Exchanges to beef up food safety
Officers from the food and drug administration conduct tests at a publicity event in Beijing's Dongcheng district earlier this month to improve the awareness of food safety. DA WEI/CHINA DAILY |
Increased international exchanges and cooperation are required to improve food safety, according to senior officials at the eighth Belt and Road Eco-Agriculture and Food Safety Forum in Beijing on Thursday.
"With economic globalization, food safety is a global issue and can only be ensured with the adoption of unified global standards," Zhang Baowen, vice-chairman of the National People's Congress Standing Committee, said during a keynote speech at the forum.
"Countries participating in the Belt and Road Initiative can increase exchanges and cooperation to promote standardization in agriculture and food safety, and promote their trade among the nations involved."
The forum is a key activity of this year's China Food Safety Publicity Week-held across China in June every year since 2011-which opened on Thursday. The event is aimed at promoting food safety awareness among consumers, and urging improved supervision of food safety by authorities.
"We are fully aware of the importance of international cooperation in ensuring food safety," said Sun Xianze, deputy head of the China Food and Drug Administration. "Food production and supply chains have been extending across borders and no one country can deal with food safety on their own."
He added that countries participating in the Belt and Road Initiative are generally developed in terms of their agricultural sector, and they have common interests and needs in the protection of agricultural ecology, innovation of food technology and food safety risk management.
Trade volume of agricultural products between China and Belt and Road countries exceeded $43 billion last year, accounting for 23.6 percent of China's total, according to Qian Keming, vice-minister of commerce.
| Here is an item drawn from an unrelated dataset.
formula, space group, method, ⟨d⟩ from the N site to its 2 NNs [Å]
CuAg2N, C2/m, r2SCAN meta-GGA, 1.922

Calculated properties

C6H8BKN4 (Cmc21), positive charge carriers (holes) by HSE06+SOC (remark: The holes are so heavy that they may hop rather than move in bands, which the calculation assumes) => S (600 K, doping 1e+18 cm⁻³) 840 μV/K, S (600 K, doping 1e+19 cm⁻³) 641 μV/K, S (600 K, doping 1e+20 cm⁻³) 443 μV/K, S (600 K, doping 1e+21 cm⁻³) 246 μV/K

China will increase trade in agricultural products with Belt and Road nations and promote industrial cooperation in the sector so exchanges and cooperation benefit all countries, Qian added.
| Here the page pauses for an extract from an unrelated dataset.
| Crystal | Space group | Theory | Result |
|---|---|---|---|
| trigonal CsLa(SeO4)2 | P-3, No. 147 | DFT-r2SCAN | electron occupation of the 4p subshell per selenium atom 1.4; occupied Se 4p band center relative to the valence band maximum -4.89 eV; electron occupation of the 2p subshell per oxygen atom 4.8; occupied O 2p band center relative to the valence band maximum -1.77 eV |
| monoclinic NiPd3Se8 | C2/m, No. 12 | r²SCAN+rVV10 | average volume per atom 19 Å³/atom |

Food safety in China has improved in recent years, and inspections show that more than 97 percent of major agricultural products, including vegetables, poultry and aquatic products, were up to standard in the first half of the year, according to Ma Aiguo, chief husbandry expert at the Ministry of Agriculture.
Sun said Chinese authorities face many challenges in the supervision of food safety, adding that China has about 500,000 food producing enterprises and more than 2.4 million restaurants.
The variety of food products in China also poses challenges to supervision, he added.